Een dergelijke omvorming van een code naar een specifieke tekstweergave is huis- tuin-
en keuken-informatica, dit i.t.t. de patroonherkenning- en beeldbewerkingsmethoden
van Monk.

De twee disciplines kijken op een verschillende manier naar dit materiaal:
voor ons zijn de pixels, de krulletjes en de witte ruimtes van belang.
Voor jullie is het meestal van belang om naar de inhoud te gaan, onvolkomenheden
weg te werken en zorgvuldig de diacritica uit te zoeken.
Naarmate er meer bekend is over een collectie groeit de systematiek in beide werelden
wat naar elkaar toe, hebben gemerkt in de samenwerking met archieven en transcribenten.

Vriendelijke groeten,
Lambert Schomaker

Subject: labeling

Dear Lambert,

The MONK-system is becoming more clear to me.
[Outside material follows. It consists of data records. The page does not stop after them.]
{"compound": "Bi6BaO7(PO4)2", "space_group": "C2, #5", "system": "N substitutional on O", "method": "ML-HSE", "remark": "further charges may be stable", "trap level Et − Ev (1-/0) [eV]": 1.35}
{"compound": "Ti3Ag6P5", "space_group": "Immm, #71", "system": "(012) surface", "method": "ML-r²SCAN", "electron work function [eV]": 4.55}
{"compound": "amorphous 66.7In2O3-19.8ZnO-8.1Al2O3-5.4Ga2O3 (mol%)", "method": "ML-r²SCAN+rVV10", "remark": "a learned potential made the glass", "E_form [eV per atom]": -1.90}
{"compound": "HfZrGe", "space_group": "I4/mcm, #140", "method": "ML-r²SCAN", "electrical resistivity at 300 K [μΩ·cm]": 22.1}
{"compound": "YRh deposited on AlGaN2(0001)", "method": "ML-r²SCAN with HSE06 band edges", "remark": "this method failed a lab check", "electron injection barrier [eV]": 1.29}
{"compound": "Ra2SiGeF12", "space_group": "C2/c", "method": "ML-HSE", "predicted electronic band gap [eV]": 8.40}
{"compound": "Sc4Ge3", "space_group": "I-43d, #220", "method": "ML-GW (G0W0 from r²SCAN)", "predicted electronic band gap [eV]": 0.33}
{"compound": "amorphous 65HfO2-20ZrO2-15SiO2 (mol%)", "method": "ML-r²SCAN with HSE06's shift", "remark": "a learned potential made the glass; this method failed a lab check", "predicted Tauc-plot optical bandgap [eV]": 5.43}
{"compound": "SrSi(PO4)2", "space_group": "C2/m, #12", "system": "neutral missing Sr atom, Sr-rich conditions", "method": "ML-r²SCAN", "defect formation enthalpy ΔHf [eV]": 12.14}
{"compound": "C22H40N2O4", "space_group": "P-1, #2", "method": "ML-r²SCAN+rVV10", "electron effective mass m* [m₀]": 7.9}
{"compound": "Cs2BeF4", "space_group": "Pnma, #62", "system": "(100) surface, from the bulk band edges", "method": "ML-HSE", "VBM depth below vacuum [eV]": 8.22}
{"compound": "InTePt2Au2", "space_group": "P-4m2, #115", "method": "ML-r²SCAN", "r2SCAN plasma frequency [eV]": 4.96}
{"compound": "LaSc0.25Al0.75O3–YScO3 heterointerface, coherently strained to (001)-oriented K0.5Ag0.5NbO3", "method": "an ML model of a dielectric-dependent hybrid+SOC", "remark": "this method failed a lab check", "conduction band discontinuity ΔEc (positive if higher in YScO3) [eV]": 0.66}
{"compound": "Zr2GeH24C36F6", "space_group": "P-1, #2", "method": "ML-r²SCAN+rVV10", "predicted electronic band gap [eV]": 0.70}
{"compound": "4H-SiC with an amorphous P0.9Sc0.1O1.75N0.44 overlayer", "method": "ML-r²SCAN with hybrid band edges", "remark": "a learned potential made the glass; this method failed a lab check", "electron injection barrier [eV]": 3.89}
{"compound": "amorphous Fe53Co20B21In6", "method": "ML-r²SCAN", "remark": "a learned potential made the glass", "density ρ [g/cc]": 7.65}
{"compound": "SiGe3 with an amorphous Si0.3Hf0.7O2 overlayer", "method": "ML-r²SCAN with hybrid band edges", "remark": "a learned potential made the glass; this method failed a lab check", "electron injection barrier [eV]": 2.70}
{"compound": "AlP0.8125Sb0.1875/Al0.25Ga0.75P0.1875Sb0.8125 on InP(001)", "method": "ML-HSE06+SOC", "remark": "this method failed a lab check", "valence band discontinuity ΔEv (positive if higher in AlP0.8125Sb0.1875) [eV]": -0.80}
{"compound": "LiRhGeO4", "space_group": "Imma, #74", "system": "(101) surface", "method": "ML-r²SCAN", "γ_surf [J m⁻²]": 1.45}
{"compound": "Th8GeSi7", "space_group": "P-1, #2", "system": "neutral missing Si atom, Si-rich conditions", "method": "ML-r²SCAN", "defect formation enthalpy ΔHf [eV]": 2.08}
{"compound": "BaCaZnTe3", "space_group": "Cmcm, #63", "system": "(010) surface", "method": "ML-r²SCAN", "Ead of S using r²SCAN [eV]": 0.06}
{"compound": "Ga dissolved in Cu at 800 K", "method": "ML-r²SCAN", "grain-boundary segregation free energy ΔG_seg [eV]": -0.22}
{"compound": "BaPbOTe", "space_group": "Pnma, #62", "system": "(111) surface", "method": "ML-r²SCAN+rVV10", "VBM depth below vacuum [eV]": 4.19}
{"compound": "In2AsP", "space_group": "P-4m2", "system": "Mn on In's site, in the growth that favours it most", "method": "ML-r²SCAN+rVV10 with HSE06 band edges", "remark": "further charges may be stable", "defect formation energy with EF halfway between the VBM and CBM [eV]": 0.86}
Ga on P's site in SrP2 (P21/c) (in the growth that favours it most) was studied in ML-r2SCAN with HSE06 band edges (remark: further charges may be stable), where its formation energy with Fermi level in mid gap equals 1.3 eV.
A sulfur dopant on a selenium site (S_Se) in orthorhombic Rb₂Pd₃Se₄ (Fddd) (at the allowed chemical potentials that minimize its formation energy) was studied in ML-r2SCAN+rVV10 with HSE06 band edges (remark: further charges may be stable), where its formation energy with Fermi level in mid gap equals 0.0 eV.
Interstitial F in Ag3InHfO5 (P31m) was studied in an ML model of the study of a defect (r2SCAN, against HSE06's band edges, with one trapped carrier's self-interaction removed) (remark: further charges may be stable), where its defect's formation energy in mid-gap, under the growth that favours it equals 1.3 eV.
A gallium interstitial (Gaᵢ) in trigonal dysprosium(III) oxide (Dy₂O₃) (P3̄m1) (at the allowed chemical potentials that minimize its formation energy) was studied in ML-r2SCAN with HSE06 band edges (remark: further charges may be stable), where its formation energy with Fermi level in mid gap equals 3.4 eV.
A hydrogen interstitial (Hᵢ) in orthorhombic InClF₂ (Imma) (at the allowed chemical potentials that minimize its formation energy) was studied in ML-r2SCAN+rVV10 with HSE06 band edges (remark: further charges may be stable), where its formation energy with Fermi level in mid gap equals 0.2 eV.
Within ML-r2SCAN+rVV10 with HSE06 band edges, a strontium dopant on a silver site (Sr_Ag) in orthorhombic K₂AgAs (Cmcm) (at the allowed chemical potentials that minimize its formation energy) (remark: further charges may be stable) is found to have a formation energy with Fermi level in mid gap of 1.7 eV.
A fluorine dopant on a sulfur site (F_S) in monoclinic Ag₂CdSnSe₃S (Cm) (at the allowed chemical potentials that minimize its formation energy) was studied in ML-r2SCAN+rVV10 with HSE06 band edges (remark: further charges may be stable), where its formation energy with Fermi level in mid gap equals 1.1 eV.
Interstitial N in C9H18N4O2 (P-1) (in the growth that favours it most) was studied in ML-r2SCAN with HSE06 band edges (remark: further charges may be stable), where its formation energy with Fermi level in mid gap equals 3.2 eV.
Within ML-r2SCAN+rVV10 with HSE06 band edges, Ag vacancy in Ag3AsSe4 (Pmn21) (in the growth that favours it most) (remark: further charges may be stable) is found to have a formation energy with Fermi level in mid gap of 0.3 eV.
Within ML-r2SCAN+rVV10 with HSE06 band edges, Co on Ga's site in AgCuInGaTe4 (I-4) (in the growth that favours it most) (remark: further charges may be stable) is found to have a formation energy with Fermi level in mid gap of 0.3 eV.
Te on As's site in InAl3As4 (P-43m) (in the growth that favours it most) was studied in ML-r2SCAN with HSE06 band edges (remark: further charges may be stable), where its formation energy with Fermi level in mid gap equals 0.5 eV.
Within ML-r2SCAN with HSE06 band edges, a carbon dopant on an oxygen site (C_O) in tetragonal Sr₃GeO₅ (P4/ncc) (at the allowed chemical potentials that minimize its formation energy) (remark: further charges may be stable) is found to have a formation energy with Fermi level in mid gap of 4.1 eV.
Within ML-r2SCAN with HSE06 band edges, a magnesium dopant on an yttrium site (Mg_Y) in cubic ZnY₂O₄ (Fd3̄m) (at the allowed chemical potentials that minimize its formation energy) (remark: further charges may be stable) is found to have a formation energy with Fermi level in mid gap of 0.3 eV.
Within ML-r2SCAN with HSE06 band edges, an antimony monovacancy (V_Sb) in triclinic Al₅Sb₃As₂O₂₀ (P1̄) (at the allowed chemical potentials that minimize its formation energy) (remark: further charges may be stable) is found to have a formation energy with Fermi level in mid gap of 8.2 eV.
Within an ML model of the study of a defect (r2SCAN, against HSE06's band edges), the sulfur self-interstitial (Sᵢ) in monoclinic AgCrTiS₄ (Cm) (remark: further charges may be stable) is found to have a defect's formation energy in mid-gap, under the growth that favours it of 1.5 eV.
A sulfur dopant on a nitrogen site (S_N) in orthorhombic zinc tin nitride (ZnSnN₂) (Pna2₁) was studied in an ML model of the study of a defect (r2SCAN, against HSE06's band edges) (remark: further charges may be stable), where its defect's formation energy in mid-gap, under the growth that favours it equals 0.7 eV.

It looks nice but I
still have a number of questions.
Do I understand it right that the abbreviated words in the labeling
are prefixed with a '@'? For example, if oviu is written
but ovium was intended by the writer, then what should I
do. We have a system for such contractions in the humanities.
For instance, 'Gijsbt' will be transcribed as 'Gijsb(er)t',
as in TEI.

Best regards,

annotator

Dear annotator,

In Monk, we use the principle that is labeled what can be seen, not what is intended, for normal words. However, in the case of contractions, abbreviations, unique glyphs, etc. we will use the @SPECIAL codes. As an example, if voirs is written but voirscreven is intended, the Monk standard will be to enter the label @[intended]_[visible], i.e., @voirscreven_voirs.
It is important that similar patterns get a unique label, such that Monk can compute a model for them, in order to find similar patterns. The label is the 'bridge' to the shape. Rendering the text in some appropriate or correct way is then easy for computers and can be done at a later stage.

For technical reasons we have chosen for the Monk system of encoding @SPECIALs. Notably, Monk uses ASCII characters for the unique encoding, internally. Remember, even a word label such as queen is nothing more than a shape identifier, for the word pattern as a whole. If all users agreed on this, within a collection, they could together have decided to use for example the code FG4738JD, systematically. In that case Monk will also be able to put the corresponding images into a single model for FG4738JD, a code which you and I know to represent 'queen'. Please note that historical manuscripts may contain many visual elements (such as a 'solvit' glyph in acts) that cannot be represented by UTF of Unicode, at all! For Monk, a systematic labeling policy is more important than the use of diacritics. The latter will still be coded differently on many computers today. Furthermore, even if UTF is implemented, it is uncertain whether an end user will actually see the corresponding character in the respective font which may not be present in their operating system. For Monk, ASCII is a much more reliable representation. Again: With unique codes for words and characters, their rendering in a particular font or image at some later stage is not very difficult for an application programmer.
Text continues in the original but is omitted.